Earps the standard-bearer
Two-time Fifa Best Goalkeeper of the Year. The backbone of England’s Euro 2022 triumph. A central figure in the run to the 2023 World Cup final. A first major club trophy with Manchester United in 2024, lifting the Women’s FA Cup. The mural outside Old Trafford is not nostalgia; it is recognition.
Earps’ international retirement in 2025 closed one chapter but did not dim her presence. Her book, released in November, triggered weeks of debate and dominated headlines, underlining her influence far beyond the penalty area. She has become one of the most recognisable and outspoken figures in the English game.
Yet on her return to Old Trafford in the Women’s Champions League earlier this season, the reaction cut through the noise. A warm applause from the United support at full-time, an acknowledgement of what she gave the club and what she helped build. The mural, the ovation, the honours – they follow her into this new dressing room.
London City are not just signing a goalkeeper. They are signing a standard.
“The club's values represent what I want to represent and they are passionate about what I want to achieve,” she said. “All the conversations have been really positive and every time I spoke with the club I wanted to hear more.”
The Kang project gathers pace
Kang’s backing has already altered the Lionesses’ trajectory. The next phase is about profile and power.
The club is not hiding its ambition in this transfer window. As Earps heads back to England, London City are set to sign Spain defender Mapi Leon and remain in talks with two-time Ballon d'Or winner Alexia Putellas after her departure from Barcelona. Those are the sort of names usually linked with the traditional giants, not a second-year WSL outfit.

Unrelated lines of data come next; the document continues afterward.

DFT results

| Compound | Symmetry | Case | Theory | Remark | Orbital contribution to the transverse MR ratio (3-axis avg., B·λ = 100 T·nm) [%] | Orbital contribution to the transverse MR ratio (3-axis avg., B·λ = 1000 T·nm) [%] | Three-axis-averaged longitudinal orbital magnetoresistance at Bλ = 100 T·nm [%] | Three-axis-averaged longitudinal orbital magnetoresistance at Bλ = 1000 T·nm [%] |
|---|---|---|---|---|---|---|---|---|
| AlB2-type MgB2 | - | after r2SCAN structural relaxation | r²SCAN + Boltzmann transport with a constant mean free path | not checked against measurements | 0.23 | 14 | 0.065 | 3.9 |
| GaZnY | P63/mmc, no. 194 | after r2SCAN structural relaxation | r²SCAN + Boltzmann transport with a constant mean free path | not checked against measurements | 1.9 | 52 | 0.61 | 11 |
| Pt3Al | I4/mcm | r2SCAN structure | PBEsol + Boltzmann transport with a constant mean free path | not checked against measurements; the lattice has imaginary phonons at 295 K in one or more functionals | 1.4 | 31 | 0.74 | 18 |
| Cu2Cd Laves phase | P63/mmc | r2SCAN structure | PBEsol + Boltzmann transport with a constant mean free path | not checked against measurements | 4.5 | 74 | 2.5 | 34 |
| Ru3YB2 | P6/mmm, no. 191 | after r2SCAN structural relaxation | HSE06 + Boltzmann transport with a constant mean free path | not checked against measurements | 0.98 | 30 | 0.43 | 13 |
| GaRhY | Pnma, no. 62 | r2SCAN-relaxed structure, b < a < c | r²SCAN with spin–orbit coupling + Boltzmann transport with a constant mean free path | not checked against measurements | 3.5 | 74 | 1.4 | 23 |
| Li5Tl2 | R-3m | r2SCAN structure | r²SCAN with spin–orbit coupling + Boltzmann transport with a constant mean free path | not checked against measurements | 0.78 | 32 | 0.37 | 17 |
| Sn4IrLi | I4/mcm, no. 140 | after r2SCAN structural relaxation | r²SCAN + Boltzmann transport with a constant mean free path | not checked against measurements | 6.1 | 180 | 3.0 | 35 |
| Ni4HfP2 | P42/mnm, no. 136 | after r2SCAN structural relaxation | PBEsol + Boltzmann transport with a constant mean free path | not checked against measurements | 1.8 | 43 | 0.63 | 13 |
| BaSn5 | P6/mmm | r2SCAN structure | LAK + Boltzmann transport with a constant mean free path | not checked against measurements | 4.7 | 88 | 2.2 | 23 |
| AuMg2 | Pnma, no. 62 | r2SCAN-relaxed structure, b < a < c | r²SCAN + Boltzmann transport with a constant mean free path | not checked against measurements | 4.0 | 67 | 2.4 | 34 |
| Ga5Ta6 | P63/mmc, no. 194 | after r2SCAN structural relaxation | r²SCAN with spin–orbit coupling + Boltzmann transport with a constant mean free path | not checked against measurements | 2.1 | 57 | 0.86 | 16 |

crystal  space group  case  method  remark  result
Os4Sb4Te3S  P1  -  PET-MAD-S 1.6 (machine-learned potential)  -  enthalpy of formation -0.1 eV/atom
PdIn2  -  (111) film, approximately 7 Å thick  DFT-PBEsol  -  unit-cell parameter a 4.494 Å; mean nearest-neighbor separation 2.734 Å; z_max − z_min of the atomic positions 5.450 Å
In5NP4  Cm, monoclinic  neutral In-site vacancy (site 2 of 5), 30-atom simulation cell  hybrid DFT (HSE06)  -  calculated occupied-unoccupied gap 0.000 eV
HfTiPdCu  P4mm, tetragonal  -  DFT-PBEsol  without LO-TO splitting  highest Γ-point phonon frequency 259 cm⁻¹
Sc3Se2S2  C2/m, monoclinic  -  PET-OMAD-S (machine-learned potential)  -  enthalpy of formation -1.9 eV/atom
MoN  P63/mmc, hexagonal  -  optB88-vdW  doubtful: the average over energy may be far from the value at the Fermi level itself, and can even change the other way  density of states N(E) averaged over approximately EF ± 0.4 eV 0.418 states/eV per atom
TiMoSi  P31m, trigonal  Nb substitutional on Ti, 1-in-9 replacement  hybrid DFT (HSE06)  -  density of states N(E) averaged over approximately EF ± 0.4 eV 0.557 states/eV per atom
MgBiO3  R-3, rhombohedral  (11-20)-oriented surface, 8.4 Å thick film  DFT (LDA)  -  CBM depth below vacuum 5.2 eV
Ca2AlF8  C2/m, monoclinic  -  PET-MAD-S 1.6 (machine-learned potential)  -  G_VRH 30.15 GPa; E_VRH 80.02 GPa; Poisson's ratio (Voigt–Reuss–Hill average) 0.327; aggregate compressional wave velocity VP 6.167 km s⁻¹; aggregate shear-wave velocity VS 3.128 km s⁻¹; Debye temperature (elastic) 447.5 K
Ag7Al  P4/mmm, tetragonal  Ge substitutional on Al, 1-in-4 replacement  OFR2  -  density of states N(E) averaged over approximately EF ± 0.4 eV 0.295 states/eV per atom
Pd5SnTe2  -  neutral Pd-on-Sn antisite in a sheet, 32-atom cell  DFT (r2SCAN)  -  z_max − z_min of the atomic positions 7.234 Å; average outward displacement of the defect's nearest neighbors -0.029 Å; largest displacement magnitude among host-lattice atoms 0.045 Å
Ru3RhAl4  I4/mmm  (100) surface, 10.5 Å film  r2SCAN+D3(BJ)  -  work function Φ 4.8 eV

Computed values

ordered Hg$_{0.5}$Cd$_{0.5}$ (space group R-3m) was studied in DFT-r2SCAN, where its formation enthalpy equals 0.0 eV atom⁻¹. In the lab, CdHg (β) shows a formation enthalpy of -8.7 kJ/mol, or -0.0451 eV/atom (298 K, relative to liquid Hg).
$\mathrm{V_{C}}^{×}$ in Nb$_{10}$C$_7$ (space group C2/m) (C-rich limit) was studied in DFT-r2SCAN, where its formation energy E$_f$ equals 1.5 eV.
Within r²SCAN+rVV10, TlNbOBr$_4$ (space group C2) is found to have a crystallographic density D$_x$ of 5.55 g/cm^3, a signed distance to the hull of all other phases (positive above) of -24 meV/atom and an E$_{coh}$ of 3.97 eV atom⁻¹.
YRu$_2$B$_2$ (space group Fddd) was studied in DFT-r2SCAN, where its cell volume per atom equals 14 Å^3/atom.
Within DFT-r2SCAN, the face-centered cubic osmium (331) surface is found to have an E$_{surf}$ of 3.4 J/m².
Ca4Bi2O (space group I4/mmm) was studied in an optimally tuned hybrid (PBE-based), where its tuned SR EXX fraction equals 35.3 % and its Wannier function spread (tuning orbital) equals 3.85 Å².
CuCdGaTe$_3$ (space group Cm) was studied in r²SCAN+rVV10, where its total magnetic moment per atom equals 0.0 μ_B/atom.
Within DFT-r2SCAN, the Fe$_{12}$Rh (02-21) surface (space group R-3) is found to have an E$_{surf}$ of 2.6 J/m².
Within DFT-HSE06, melilite-type Ba$_2$CoSi$_2$O$_7$ is found to have a calculated band gap of 4.7 eV.
Within DFT-r2SCAN, Ca7AgNb8F48 (space group P-1) is found to have a cell volume per atom of 19 Å^3/atom.
Within r²SCAN+rVV10, Cd2In2S5 (space group R3m) is found to have a cell volume per atom of 24 Å^3/atom.
Within r²SCAN+rVV10, the (112) surface of Ba8As5Cl (space group I-4) (remark: may be polar) is found to have an E$_{surf}$ of 0.6 J/m².
Within DFT-r2SCAN, the TiNiGe (101) surface (space group Pnma) (without spin polarization) is found to have a work function φ of 4.1 eV.
ZnNiGe$_2$O$_6$ (space group C2/c) was studied in r²SCAN+U, where its formation enthalpy equals -1.7 eV atom⁻¹.
The (-111) surface of Bi16O16(CO3)(SO3)7 (space group P1) was studied in DFT-r2SCAN, where its E$_{surf}$ equals 0.5 J/m².
Within r²SCAN+rVV10, KGe$_3$AsP$_2$ (space group Pnma) is found to have a cell volume per atom of 24 Å^3/atom.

Simulation summary

When BaTcO4Br [C2/m] is calculated with r²SCAN+rVV10, the average Bader charge of Ba is 1.67 e, the average Bader charge of Tc is 2.63 e, the average Bader charge of O is -0.89 e and the average Bader charge of Br is -0.75 e. When RbTl3I4 [Cmmm] is calculated with r²SCAN+rVV10, the energy separation between the two highest valence bands is 0.69 eV.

Inside the training ground, the message is clear: this is not a gentle build. It is a push.
“The vision and ambition, including the new training facility, is incredible and I'm looking forward to seeing that develop,” Earps said. “It shows what our owner Michele [Kang] and everyone at the club want to do in terms of really going for it.
“It's about putting a marker down and saying we want to be competitive in a short space of time.”
A new facility, marquee signings, a spine built around proven winners – the architecture of a challenger is taking shape.
No illusions about the WSL
Earps knows exactly what she is walking into. Five years at Manchester United, more than 100 appearances, and the grind of trying to turn a growing club into a trophy-winning side have left their mark. The WSL is unforgiving. There are no shortcuts.
“I feel I still have so much left to give to the game and that's exactly why I chose London City,” she said. “It won't be easy – the WSL is extremely competitive. The team had a brilliant 2025-26 season finishing mid-table in their first season, now it's about climbing the table and working towards finishing as high as possible.”
That is the challenge: transform a mid-table debut into something sharper, more dangerous. Earps will be the last line of defence, but also one of the loudest voices, driving standards from the back.
The Lionesses have made their move. They have their leader in goal, a new facility on the way, and a transfer strategy aimed squarely at the top. The question now is simple: how quickly can this project crash the WSL’s established hierarchy?